Apple Claims ITC Judge Lacked Legal Basis for Ruling on Samsung’s Design Workarounds
Apple and Samsung will have a rough day in court in just a couple days (the hearing is scheduled for December 6), where we will likely hear about design workarounds, among other things. But how will design workarounds affect both Apple’s and Samsung’s business and patents? Florian Müller of Foss Patents tries to find some answers.
As you may recall, we reported that Apple is claiming Samsung’s workaround for the ‘915 pinch-to-zoom patent still violates Apple’s intellectual property. With its latest filing, Apple goes even further: it claims ITC judges lacked a legal basis when they ruled that Samsung’s design workarounds do not violate Apple’s design patents.
Florian Müller points to the traps of these workarounds by citing from Judge Pender’s ruling, as quoted by Samsung, to justify his decision to rule on the design workarounds:
“The design around products are within the scope of this investigation, have been imported into the United States or sold in the United States [a footnote clarifies that Apple said “some of the design arounds were implemented in prototypes rather than commercially sold products”, which did not matter to the judge], were the subject of extensive discovery as well as testimony during the evidentiary hearing in this investigation.
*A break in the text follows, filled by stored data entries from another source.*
Relaxed structures: Sc3ZnAl3Ge2

One point defect at a time was put into Sc3ZnAl3Ge2: Ge vacancy; Al interstitial; Sc interstitial. The perfect cell has 27 atoms. Its lattice was held, and the atoms relaxed.

Sc3ZnAl3Ge2 (P31m), relaxed in r2SCAN:
{"group": "P31m", "cell": {"a": 6.801, "c": 3.944}, "sites": [["Al", "3c", 0, 0.755, 0.4998], ["Ge", "2b", "1/3", "2/3", 0.5003], ["Sc", "3c", 0, 0.4, 0.0001], ["Zn", "1a", 0, 0, 0.9998]]}

Sc3ZnAl3Ge2 (P31m), relaxed in PBEsol:
{"group": "P31m", "cell": {"a": 6.774, "c": 3.908}, "sites": [["Al", "3c", 0, 0.7536, 0.5002], ["Ge", "2b", "1/3", "2/3", 0.4998], ["Sc", "3c", 0, 0.3998, 0.9999], ["Zn", "1a", 0, 0, 0.0003]]}

A neutral Ge vacancy in Sc3ZnAl3Ge2 (P31m), 27-atom cell, relaxed in r2SCAN:
{"group": "R3", "cell": {"a": 11.78, "c": 11.833}, "sites": [["Al", "9b", 0.0784, 0.2521, 0.5007], ["Al", "9b", 0.0813, 0.2488, 0.1649], ["Al", "9b", 0.0816, 0.2515, 0.8342], ["Ge", "3a", 0, 0, 0.495], ["Ge", "3a", 0, 0, 0.8391], ["Ge", "9b", 0.0005, 0.6649, 0.1668], ["Sc", "9b", 0.1969, 0.1334, 0.6671], ["Sc", "9b", 0.1975, 0.1353, 0.3294], ["Sc", "9b", 0.1998, 0.7338, 0.6701], ["Zn", "9b", 0.0014, 0.3367, 0.9998]]}

A neutral Ge vacancy in Sc3ZnAl3Ge2 (P31m), 27-atom cell, relaxed in PBEsol:
{"group": "R3", "cell": {"a": 11.733, "c": 11.723}, "sites": [["Al", "9b", 0.0786, 0.2515, 0.8344], ["Al", "9b", 0.0809, 0.2465, 0.4983], ["Al", "9b", 0.0821, 0.4977, 0.8338], ["Ge", "3a", 0, 0, 0.1718], ["Ge", "3a", 0, 0, 0.829], ["Ge", "9b", 0.0008, 0.6652, 0.5001], ["Sc", "9b", 0.1973, 0.1353, 0.6632], ["Sc", "9b", 0.1975, 0.1332, 0.0004], ["Sc", "9b", 0.1996, 0.7337, 0.003], ["Zn", "9b", 0.0013, 0.3312, 0.6665]]}

A neutral Al interstitial in Sc3ZnAl3Ge2 (P31m), 27-atom cell, relaxed in r2SCAN:
28
Lattice="3.4005 5.8898 -3.9444 3.4005 -5.8898 -3.9444 -6.801 0 -3.9444" pbc="T T T"
Al -0.935 -1.436 -9.945
Al 1.591 0.016 -9.882
Al -0.936 1.472 -9.946
Sc 4.377 0.016 -8.073
Sc 1.181 -2.413 -7.973
Sc 1.18 2.446 -7.973
Sc -2.151 -3.471 -7.911
Sc -2.853 0.019 -7.895
Al -0.246 0.018 -7.885
Sc -2.152 3.507 -7.913
Zn 2.076 0.016 -7.489
Ge -3.551 -1.935 -5.973
Ge 3.277 -1.843 -5.992
Ge 3.275 1.877 -5.995
Ge -3.552 1.972 -5.973
Al 2.5 -4.317 -5.945
Ge -0.089 -3.89 -5.944
Al -1.001 -1.454 -5.866
Al -1.001 1.489 -5.866
Ge -0.088 3.923 -5.944
Al 2.5 4.354 -5.945
Al 1.415 0.017 -5.311
Zn -6.665 0.02 -4.035
Sc -3.045 0.017 -3.964
Sc 1.212 -2.369 -3.947
Zn -0.429 0.019 -3.853
Sc 1.212 2.404 -3.946
Al 1.538 0.018 -2.189

A neutral Al interstitial in Sc3ZnAl3Ge2 (P31m), 27-atom cell, relaxed in PBEsol:
28
Lattice="3.3872 5.8667 -3.9075 3.3872 -5.8667 -3.9075 -6.7743 0 -3.9075" pbc="T T T"
Al -0.934 -1.44 -9.86
Al -0.933 1.475 -9.86
Al 1.586 0.018 -9.811
Sc 4.369 0.018 -7.993
Sc 1.17 -2.403 -7.889
Sc 1.169 2.436 -7.888
Sc -2.14 -3.457 -7.84
Sc -2.835 0.017 -7.818
Al -0.247 0.017 -7.81
Sc -2.14 3.493 -7.84
Zn 2.07 0.017 -7.428
Al 2.488 -4.288 -5.886
Ge -0.094 -3.886 -5.879
Ge -3.539 -1.929 -5.919
Ge 3.264 -1.827 -5.937
Ge 3.264 1.862 -5.937
Ge -3.539 1.964 -5.919
Ge -0.094 3.921 -5.879
Al 2.488 4.323 -5.888
Al -1.001 -1.463 -5.805
Al -1.001 1.498 -5.807
Al 1.427 0.018 -5.244
Zn -6.638 0.018 -4.009
Sc 1.206 -2.365 -3.912
Sc -3.035 0.017 -3.933
Sc 1.207 2.4 -3.912
Zn -0.433 0.019 -3.814
Al 1.542 0.017 -2.177

A neutral Sc interstitial in Sc3ZnAl3Ge2 (P31m), 27-atom cell, relaxed in r2SCAN:
28
Lattice="3.4005 5.8898 -3.9444 3.4005 -5.8898 -3.9444 -6.801 0 -3.9444" pbc="T T T"
Al -0.869 -1.522 -9.927
Al -0.882 1.34 -9.751
Al 1.603 -0.102 -9.749
Sc 1.383 -2.548 -7.957
Sc 4.146 -0.182 -7.979
Sc -2.902 -0.089 -7.968
Sc 1.313 2.26 -7.968
Sc -2.236 3.501 -8.005
Zn -3.376 -5.873 -7.874
Zn -0.142 -0.274 -7.945
Sc -2.016 -3.489 -7.791
Al -1.043 1.501 -6.454
Al 1.795 -0.162 -6.36
Ge 3.446 -2.06 -5.975
Ge -3.489 1.946 -5.966
Ge 3.328 1.851 -6.02
Ge -0.039 3.799 -6.01
Ge -0.043 -3.988 -5.871
Ge -3.438 -2.038 -5.87
Al 2.557 -4.443 -5.788
Sc -0.812 -1.387 -5.64
Zn 1.171 -0.299 -4.128
Al -0.819 0.84 -4.131
Sc 1.409 2.405 -4.092
Sc 1.491 -2.755 -3.898
Sc -3.195 -0.095 -3.907
Al -0.811 -1.38 -2.557
Al 1.633 0.012 -1.916

A neutral Sc interstitial in Sc3ZnAl3Ge2 (P31m), 27-atom cell, relaxed in PBEsol:
28
Lattice="3.3872 5.8667 -3.9075 3.3872 -5.8667 -3.9075 -6.7743 0 -3.9075" pbc="T T T"
Al -0.873 -1.536 -9.858
Al 1.611 -0.101 -9.635
Al -0.885 1.346 -9.648
Sc 1.373 -2.535 -7.872
Zn -0.162 -0.308 -7.885
Sc 4.141 -0.182 -7.91
Sc -2.897 -0.092 -7.89
Sc 1.314 2.256 -7.901
Sc -2.234 3.491 -7.936
Zn -3.35 -5.838 -7.783
Sc -1.997 -3.457 -7.715
Al -1.019 1.491 -6.447
Al 1.779 -0.146 -6.337
Ge 3.309 1.848 -5.961
Ge 3.42 -2.04 -5.916
Ge -3.454 1.925 -5.901
Ge -0.036 3.772 -5.943
Ge -0.029 -3.964 -5.812
Ge -3.42 -2.019 -5.81
Al 2.56 -4.421 -5.726
Sc -0.811 -1.387 -5.585
Zn 1.161 -0.293 -4.1
Al -0.846 0.848 -4.113
Sc 1.397 2.386 -4.046
Sc 1.491 -2.744 -3.854
Sc -3.198 -0.105 -3.852
Al -0.814 -1.385 -2.513
Al 1.634 0.01 -1.888

Relaxed structures: Ca2SrP2O8

A uniaxial stress strained Ca2SrP2O8 along [0001]. Positive strain is tensile. Indices refer to the conventional cell of the ordered crystal (R-3m). The atoms and the rest of the lattice relaxed, so that the only stress is the imposed one.

Ca2SrP2O8 (R-3m), relaxed in r2SCAN (VASP):
{"group": "R-3m", "cell": {"a": 5.283, "c": 19.055}, "sites": [["Ca", "6c", 0, 0, 0.2049], ["O", "6c", 0, 0, 0.3275], ["O", "18h", 0.0166, 0.5083, 0.231], ["P", "6c", 0, 0, 0.408], ["Sr", "3a", 0, 0, 0]]}

Ca2SrP2O8 (R-3m), relaxed in r2SCAN+rVV10 (VASP):
{"group": "R-3m", "cell": {"a": 5.255, "c": 19.003}, "sites": [["Ca", "6c", 0, 0, 0.2047], ["O", "6c", 0, 0, 0.3274], ["O", "18h", 0.0153, 0.5076, 0.2307], ["P", "6c", 0, 0, 0.4081], ["Sr", "3a", 0, 0, 0]]}

Ca2SrP2O8 (R-3m), relaxed in PBEsol+D3(BJ) (SIESTA):
{"group": "R-3m", "cell": {"a": 5.197, "c": 18.904}, "sites": [["Ca", "6c", 0, 0, 0.2056], ["O", "6c", 0, 0, 0.3266], ["O", "18h", 0.008, 0.504, 0.2297], ["P", "6c", 0, 0, 0.4088], ["Sr", "3a", 0, 0, 0]]}

Ca2SrP2O8 (R-3m), +1.2% uniaxial strain along [0001], relaxed in r2SCAN (VASP):
{"group": "R-3m", "cell": {"a": 5.266, "c": 19.283}, "sites": [["Ca", "6c", 0, 0, 0.2057], ["O", "6c", 0, 0, 0.3284], ["O", "18h", 0.0158, 0.5079, 0.2311], ["P", "6c", 0, 0, 0.4081], ["Sr", "3a", 0, 0, 0]]}

Ca2SrP2O8 (R-3m), +1.2% uniaxial strain along [0001], relaxed in PBEsol (Quantum ESPRESSO):
{"group": "R-3m", "cell": {"a": 5.251, "c": 19.179}, "sites": [["Ca", "6c", 0, 0, 0.2058], ["O", "6c", 0, 0, 0.3273], ["O", "18h", 0.0125, 0.5063, 0.2309], ["P", "6c", 0, 0, 0.408], ["Sr", "3a", 0, 0, 0]]}

Ca2SrP2O8 (R-3m), +1.2% uniaxial strain along [0001], relaxed in r2SCAN+rVV10 (VASP):
{"group": "R-3m", "cell": {"a": 5.239, "c": 19.231}, "sites": [["Ca", "6c", 0, 0, 0.2053], ["O", "6c", 0, 0, 0.3282], ["O", "18h", 0.0145, 0.5073, 0.2308], ["P", "6c", 0, 0, 0.4082], ["Sr", "3a", 0, 0, 0]]}

Ca2SrP2O8 (R-3m), +1.2% uniaxial strain along [0001], relaxed in PBEsol+D3(BJ) (SIESTA):
{"group": "R-3m", "cell": {"a": 5.181, "c": 19.13}, "sites": [["Ca", "6c", 0, 0, 0.2063], ["O", "6c", 0, 0, 0.3275], ["O", "18h", 0.0072, 0.5036, 0.2298], ["P", "6c", 0, 0, 0.4088], ["Sr", "3a", 0, 0, 0]]}

Ca2SrP2O8 (R-3m), +2.4% uniaxial strain along [0001], relaxed in r2SCAN (VASP):
{"group": "R-3m", "cell": {"a": 5.251, "c": 19.511}, "sites": [["Ca", "6c", 0, 0, 0.2064], ["O", "6c", 0, 0, 0.3293], ["O", "18h", 0.0151, 0.5076, 0.2312], ["P", "6c", 0, 0, 0.4081], ["Sr", "3a", 0, 0, 0]]}

Ca2SrP2O8 (R-3m), +2.4% uniaxial strain along [0001], relaxed in PBEsol (Quantum ESPRESSO):
{"group": "R-3m", "cell": {"a": 5.236, "c": 19.407}, "sites": [["Ca", "6c", 0, 0, 0.2066], ["O", "6c", 0, 0, 0.3282], ["O", "18h", 0.0118, 0.5059, 0.231], ["P", "6c", 0, 0, 0.408], ["Sr", "3a", 0, 0, 0]]}

Ca2SrP2O8 (R-3m), +2.4% uniaxial strain along [0001], relaxed in r2SCAN+rVV10 (VASP):
{"group": "R-3m", "cell": {"a": 5.225, "c": 19.459}, "sites": [["Ca", "6c", 0, 0, 0.206], ["O", "6c", 0, 0, 0.3291], ["O", "18h", 0.0138, 0.5069, 0.2309], ["P", "6c", 0, 0, 0.4082], ["Sr", "3a", 0, 0, 0]]}

Ca2SrP2O8 (R-3m), +2.4% uniaxial strain along [0001], relaxed in PBEsol+D3(BJ) (SIESTA):
{"group": "R-3m", "cell": {"a": 5.167, "c": 19.356}, "sites": [["Ca", "6c", 0, 0, 0.2069], ["O", "6c", 0, 0, 0.3283], ["O", "18h", 0.0065, 0.5033, 0.2299], ["P", "6c", 0, 0, 0.4088], ["Sr", "3a", 0, 0, 0]]}

Ca2SrP2O8 (R-3m), +3.6% uniaxial strain along [0001], relaxed in r2SCAN (VASP):
{"group": "R-3m", "cell": {"a": 5.238, "c": 19.74}, "sites": [["Ca", "6c", 0, 0, 0.207], ["O", "6c", 0, 0, 0.3302], ["O", "18h", 0.0145, 0.5072, 0.2313], ["P", "6c", 0, 0, 0.4082], ["Sr", "3a", 0, 0, 0]]}

Ca2SrP2O8 (R-3m), +3.6% uniaxial strain along [0001], relaxed in PBEsol (Quantum ESPRESSO):
{"group": "R-3m", "cell": {"a": 5.222, "c": 19.634}, "sites": [["Ca", "6c", 0, 0, 0.2073], ["O", "6c", 0, 0, 0.329], ["O", "18h", 0.0112, 0.5056, 0.2312], ["P", "6c", 0, 0, 0.408], ["Sr", "3a", 0, 0, 0]]}

Ca2SrP2O8 (R-3m), +3.6% uniaxial strain along [0001], relaxed in r2SCAN+rVV10 (VASP):
{"group": "R-3m", "cell": {"a": 5.211, "c": 19.687}, "sites": [["Ca", "6c", 0, 0, 0.2065], ["O", "6c", 0, 0, 0.33], ["O", "18h", 0.0132, 0.5066, 0.231], ["P", "6c", 0, 0, 0.4083], ["Sr", "3a", 0, 0, 0]]}

Ca2SrP2O8 (R-3m), +3.6% uniaxial strain along [0001], relaxed in PBEsol+D3(BJ) (SIESTA):
{"group": "R-3m", "cell": {"a": 5.154, "c": 19.583}, "sites": [["Ca", "6c", 0, 0, 0.2074], ["O", "6c", 0, 0, 0.3291], ["O", "18h", 0.0059, 0.503, 0.2301], ["P", "6c", 0, 0, 0.4087], ["Sr", "3a", 0, 0, 0]]}

Ca2SrP2O8 (R-3m), +3.6% uniaxial strain along [0001], other dimensions held, relaxed in r2SCAN (VASP):
{"group": "R-3m", "cell": {"a": 5.283, "c": 19.74}, "sites": [["Ca", "6c", 0, 0, 0.2074], ["O", "6c", 0, 0, 0.33], ["O", "18h", 0.0164, 0.5082, 0.2316], ["P", "6c", 0, 0, 0.408], ["Sr", "3a", 0, 0, 0]]}

Ca2SrP2O8 (R-3m), +3.6% uniaxial strain along [0001], other dimensions held, relaxed in PBEsol (Quantum ESPRESSO):
{"group": "R-3m", "cell": {"a": 5.268, "c": 19.634}, "sites": [["Ca", "6c", 0, 0, 0.2077], ["O", "6c", 0, 0, 0.3288], ["O", "18h", 0.0131, 0.5066, 0.2315], ["P", "6c", 0, 0, 0.4078], ["Sr", "3a", 0, 0, 0]]}

Ca2SrP2O8 (R-3m), +3.6% uniaxial strain along [0001], other dimensions held, relaxed in r2SCAN+rVV10 (VASP):
{"group": "R-3m", "cell": {"a": 5.255, "c": 19.687}, "sites": [["Ca", "6c", 0, 0, 0.2068], ["O", "6c", 0, 0, 0.3299], ["O", "18h", 0.015, 0.5075, 0.2313], ["P", "6c", 0, 0, 0.4081], ["Sr", "3a", 0, 0, 0]]}

Ca2SrP2O8 (R-3m), +3.6% uniaxial strain along [0001], other dimensions held, relaxed in PBEsol+D3(BJ) (SIESTA):
{"group": "R-3m", "cell": {"a": 5.197, "c": 19.583}, "sites": [["Ca", "6c", 0, 0, 0.2076], ["O", "6c", 0, 0, 0.329], ["O", "18h", 0.0077, 0.5038, 0.2303], ["P", "6c", 0, 0, 0.4086], ["Sr", "3a", 0, 0, 0]]}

Thus, I find that infringement of Samsung’s design around products should be adjudicated as part of this Initial Determination.
Apple argues that because it did not accuse the design around products of infringing the asserted patents there is no need to determine whether they infringe the asserted patents. At the same time, Apple argues that the design around products should not be carved out of any exclusion order that may issue in this investigation. Taken together, it would seem that Apple does not want the design [arounds] adjudicated on the merits, but wants to still be able to argue that they fall within the scope of the exclusion order that may issue. I find Apple’s position unimpressive.”
While it is worth reading the full post, the bottom line is that a bad plaintiff could try to obtain an advantage by opposing the adjudication of the workarounds simply to create commercial uncertainty, while a “bad-faith respondent can also act abusively and deprive a plaintiff of a fair chance to prevail”, Müller notes.